Market forces had a different take on the value-added item. Parents discovered it took just seconds to transfer a handful of apple slices from a larger bag to a lunch box, which turned out to be more cost efficient for shoppers and for Stemilt.
“With the small bags, you’re in the plastics business more than you’re in the apple business,” Pepperl said. “There’s so much more value in larger bags.”
Stemilt got the message and has launched 2-pound, resealing bags of sliced apples, which, Pepperl said, have ended up being one of the company’s better packages.
“Retailers are getting a higher price ring at a lower price per ounce,” he said. “In some cases, we’re seeing retailers sell sliced apples at a cheaper price per pound than whole apples.”
The change has helped Stemilt drive down packaging costs and increase production on the packing lines, Pepperl said.
Speed is irrelevant for the True Fruit line of items packaged by Oakland, Calif.-based Sundia Corp. Technology is the vital ingredient.
An oxygen-blocking film imbedded in the fruit cups results in shelf life of nine months to a year, said Dan Hoskins, chief operating officer and general manager.
The True Fruit line, launched in July 2007, has been so warmly received that Sundia added organic True Fruit cups Jan. 3.
“If given the option, many consumers will buy organic,” Hoskins said. “We’ve put two trends together – organic and convenience.”
Fresh-cut fruit products cannot achieve the long shelf life of the True Fruit cups, he said. And there’s the issue of food safety.

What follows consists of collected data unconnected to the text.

Calculations on ErPb7S8 (space group #139) (widely separated impurity pair) with MACE-MPA-0 (machine-learned potential) yield an interaction energy of the pair (negative for attraction) of 0.769 eV.
Calculations on substitutional Sn on the Al site in Al2NiO4 spinel (1 of 16 replaced) with optB88-vdW (remark: doubtful: it includes the strain energy of another functional's geometry) yield a substitution energy of 5.66 eV.
With r²SCAN, we obtain for a film with its surfaces parallel to the (11-20) planes of Ni2Pt7 (~7 Å slab cut parallel to {211} of the cubic parent structure, with Ir occupying the outermost Pt sites) a density of states within about 0.2 eV of the Fermi level of 0.985 states/eV per atom, a spin polarisation near the Fermi level of -9.02 % and a largest spin moment on one atom of 1.184 μB.
Calculations on Ta substituting for Pd in Pd2In3 (space group P-3m1) (1 in 12) with GGA-PBEsol yield a density of states within about 0.4 eV of the Fermi level of 0.375 states/eV per atom.
With r²SCAN+rVV10, we obtain for the (001) surface of monoclinic GeO2 (space group P21/c) (9.6 Å film) an ionization potential of 7.99 eV.
With GGA-PBEsol, we obtain for Cd3HgS3Se (space group #8) a calculated band gap of 0.42 eV.
Calculations on Cd2S3SeZn2 (space group #25) with LDA yield a calculated band gap of 1.30 eV.
With r²SCAN, we obtain for AlPdZr2 (space group #123) a density of states within about 0.4 eV of the Fermi level of 0.722 states/eV per atom.
Calculations on substitutional Pt on the Au site in AuNb2Ru2 (space group #127) (1 of 6 replaced) with GGA-PBEsol yield a density of states within about 0.4 eV of the Fermi level of 0.646 states/eV per atom.
With GGA-PBEsol, we obtain for a neutral Se-on-Sn antisite (next to 3 S and 3 Se) in SnGe2SSe2 (space group P3m1) (36-atom cell, from the pure elements) a formation energy of 1.39 eV.
With r²SCAN, we obtain for a neutral Ga vacancy defect (site 3 of 3) in Au3Ga4PdY2 (space group #115) (cell size N_atoms = 30) a density of states within about 0.4 eV of the Fermi level of 0.428 states/eV per atom.
Calculations on substitutional Cd on the Sn site in LN-type O3SnZn (1 of 8 replaced) with r²SCAN+rVV10 yield a net spin moment of the cell of 2 μB and a largest spin moment on one atom of 0.236 μB.
Calculations on a (100)-oriented surface of NbSiY (space group #139) (3.9 Å thick layer) with HSE (remark: doubtful: it includes the strain energy of another functional's geometry) yield a surface energy of 1.84 J/m².
Calculations on a (110)-oriented surface of HgS3Zn2 (space group #4) (3.8 Å thick layer) with HISS yield an ionization potential of 6.90 eV.
Calculations on a (010)-oriented surface of AlNi2P (space group #14) (10.9 Å thick layer) with r²SCAN yield a mean distance to the nearest neighbour of 2.251 Å, a distance between the film's outermost nuclei of 10.42 Å and a shortest distance between two atoms of 2.143 Å.
Calculations on a (100)-oriented surface of Au4InSrZn (space group #119) (7.1 Å thick layer) with LDA yield a calculated band gap of 0.00 eV.
Calculations on InPd2Sr (space group #194) with HISS yield a calculated band gap of 0.00 eV.
With r²SCAN+D3(BJ), we obtain for substitutional P on the Se site (site 2 of 4) in HfSeTe (space group #6) (1 of 8 replaced) a lattice constant a of 6.668 Å, a lattice constant b of 3.832 Å, a lattice constant c of 13.08 Å, a mean distance from the doped site to its 3 nearest neighbours of 2.521 Å and a change in volume per atom of -1.936 %.
Calculations on AgAuSb (space group #216) with r²SCAN yield a lattice constant a of 6.485 Å, a density of 10.39 g/cm³, a mean distance to the nearest neighbour of 2.808 Å and a shortest distance between two atoms of 2.808 Å.
With HSE, we obtain for a (110)-oriented surface of Al2MoRu3 (space group #123) (8.4 Å thick layer) (remark: doubtful: it includes the strain energy of another functional's geometry) a surface energy of 2.63 J/m².
With HSE, we obtain for substitutional Sn on the Zr site in NZnZr2 (space group #166) (1 of 14 replaced) a substitution energy of 2.11 eV.
With HSE, we obtain for Cr substituting for Pt in A15 V3Pt (space group Pm-3n) (1 in 8) a substitution energy of 1.89 eV.
With SCAN+rVV10, we obtain for a neutral Ir vacancy defect in AlFeIrNb (space group #216) (relative to the pure elements, supercell of 32 atoms) (remark: doubtful: it includes the strain energy of another functional's geometry) a formation energy of 3.29 eV.
With GGA-PBEsol, we obtain for AsRhTe (space group #14) a density of states within about 0.4 eV of the Fermi level of 0.157 states/eV per atom, a shear modulus (Hill average) of 68.11 GPa, a Young's modulus (Hill average) of 174.0 GPa, a Poisson's ratio (Hill average) of 0.277, a longitudinal speed of sound in a polycrystal of 5.132 km/s and a transverse speed of sound in a polycrystal of 2.849 km/s.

“I always hear that element with clamshells,” Hoskins said. “The cups are pasteurized, eliminating food safety concerns.”
Stemilt has added technology to its sliced apple packing lines, technology that improves quality and reduces food safety issues, Pepperl said.
“Our near-infrared detection equipment actually pulls out low pressure apples and as a result enhances the crispness experience,” he said. “We really feel that when shoppers buy sliced apples, their expectations are high.”